Answer
See the detailed answer below.
Work Step by Step
$$\color{blue}{\bf [a]}$$
Recalling that the magnetic dipole moment of a loop is given by
$$\mu =IA_{\rm loop}=\pi R_{\rm loop}^2 I$$
Hence,
$$I=\dfrac{\mu}{\pi R_{\rm loop}^2}$$
But what diameter should we use? The total diameter of 4000-km or the 3000-km diameter as the author told us?

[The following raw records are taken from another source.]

Calculated properties

Calculations on Pt2Ru2GeSi3 [Pm, No. 6] (-3% (001) biaxial strain) with r²SCAN yield an energy relative to the unstrained cell of 29.09 meV/atom and a mean in-plane stress, positive in tension of -11.06 GPa. Calculations on MnFe5Ni6 [P4/mmm] (-3% biaxial strain in the (001) plane) with MACE-MPA-0 (machine-learned potential) yield an energy relative to the unstrained cell of 16.79 meV/atom and a mean in-plane stress, positive in tension of -8.329 GPa. Calculations on SnOS [P213] (+1% uniaxial strain along [110]) with PET-OMat-S (machine-learned potential) yield an energy relative to the unstrained cell of 0.218 meV/atom and a uniaxial stress, positive in tension of 0.459 GPa. Calculations on cubic InN (-4.5% biaxial strain in (001), no Poisson relaxation) with GFN1-xTB (tight binding) yield an energy relative to the unstrained cell of 42.01 meV/atom and a mean in-plane stress, positive in tension of -9.529 GPa. Calculations on TiSiO4 [P2, No. 3] (+3.6% biaxial strain in (001), no Poisson relaxation) with MACE-MPA-0 (machine-learned potential) yield an energy relative to the unstrained cell of 7.292 meV/atom and a mean in-plane stress, positive in tension of 2.633 GPa. With Stillinger-Weber (force field), we obtain for wurtzite ZnSe (+2.4% (10-10) biaxial strain) an energy relative to the unstrained cell of 8.850 meV/atom and a mean in-plane stress, positive in tension of 2.644 GPa. With GGA-PBEsol, we obtain for ordered Ge0.5Si0.5O2 [Cmmm, No. 65] (+2% (001) biaxial strain) an energy relative to the unstrained cell of 8.725 meV/atom and a mean in-plane stress, positive in tension of 7.959 GPa. With PET-OMat-S (machine-learned potential), we obtain for PtNi3GeSi3 [Pm] (+1.2% biaxial strain in the (010) plane) an energy relative to the unstrained cell of 1.163 meV/atom and a mean in-plane stress, positive in tension of 1.247 GPa. Calculations on ordered GaSe0.625S0.375 [P3m1, No. 156] (-1% (0001) biaxial strain) with r2SCAN+D3(BJ) yield an energy relative to the unstrained cell of 1.995 meV/atom and a mean in-plane stress, positive in tension of -1.391 GPa. Calculations on Zr2VRu3Si3 [Amm2, No. 38] (+2% biaxial strain in (001), no Poisson relaxation) with SevenNet-0 (machine-learned potential) yield an energy relative to the unstrained cell of 13.58 meV/atom and a mean in-plane stress, positive in tension of 6.797 GPa. Calculations on TiBi2AlO6 [R3, No. 146] (+2.25% [11-20]/[0001] shear strain) with PET-OMat-S (machine-learned potential) yield an energy relative to the unstrained cell of 0.866 meV/atom and a shear stress of 1.007 GPa. With PET-OMat-S (machine-learned potential), we obtain for Ir2Pt2GeSi3 [Pm, No. 6] (+2% (001) biaxial strain) an energy relative to the unstrained cell of 10.36 meV/atom and a mean in-plane stress, positive in tension of 5.305 GPa.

Calculated properties

According to PBEsol, anatase TiO2 (space group I41/amd, No. 141) (+1.5% shear, axes [100] and [001]) has a min. optical phonon freq. at Γ (imag. as negative) of 134.8 cm⁻¹ and a κL (⊥ c, 300 K) of 10.55 W/m·K. Experiment gives TiO2 (I41/amd) a thermal conductivity of 13.9 W/(m K) (film, 345 nm, in the basal plane, 295 K, beam-offset time-domain thermoreflectance).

{"formula": "SrRh2SiAs", "sg": "I4mm", "xc": "GGA-PBEsol", "C33 [GPa]": 108.0, "C44 [GPa]": 71.39, "directionally averaged bare plasma frequency [eV]": 3.519, "unscreened plasma energy in the basal plane [eV]": 3.302, "intraband plasma energy for polarisation parallel to the c axis [eV]": 3.917, "directionally averaged resistivity–mean free path product [10⁻¹⁶ Ω m²]": 17.06}
{"formula": "geikielite (MgTiO3)", "sg": "R-3", "xc": "HSE06+BSE", "binding energy of the first direct exciton [eV]": 0.924, "lowest dipole-allowed exciton energy [eV]": 4.357, "n at 589 nm including e–h interaction": 2.238, "measured": "refractive index 2.19 (geikielite (hexagonal), mean index)"}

{"compound": "Al3Nb2", "space_group": "No. 12", "system": "(001) surface plane, 14.3 Å thick", "method": "optB86b-vdW", "work function φ [eV]": 3.59}
{"compound": "AlZn2SrSi", "space_group": "No. 107", "system": "(100) surface plane, 10.6 Å thick", "method": "r2SCAN+D3(BJ)", "work function φ [eV]": 3.54}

Since we are dealing with an imaginary model, we can use the 3000-km diameter.
Plug the given;
$$I=\dfrac{(8\times 10^{22})}{\pi (1500\times 10^3)^2}$$
$$I=\color{red}{\bf 1.13\times 10^{10}}\;\rm A$$
$$\color{blue}{\bf [b]}$$
The current density is given by
$$J=\dfrac{I}{A_{\rm wire}}=\dfrac{I}{\pi R_{\rm wire}^2}$$
Plug the known;
$$J= \dfrac{1.13\times 10^{10}}{\pi (500\times 10^3)^2}$$
$$J=\color{red}{\bf 0.0144}\;\rm A/m^2$$
$$\color{blue}{\bf [c]}$$
Let's assume that the 1 mm-diameter wire has a current density of $J'$, so
$$\dfrac{J}{J'}=\dfrac{0.0144}{\dfrac{1}{\pi (0.5\times 10^{-3})^2}}=\bf 1.13\times 10^{-8}$$
Thus,
$$J=1.13\times 10^{-8} J'$$
We can see that the wire inside the Earth's core is too large than we can handle but the current density is too small.
This means that the current density of this giant loop wire is negligible relative to this tinny wire.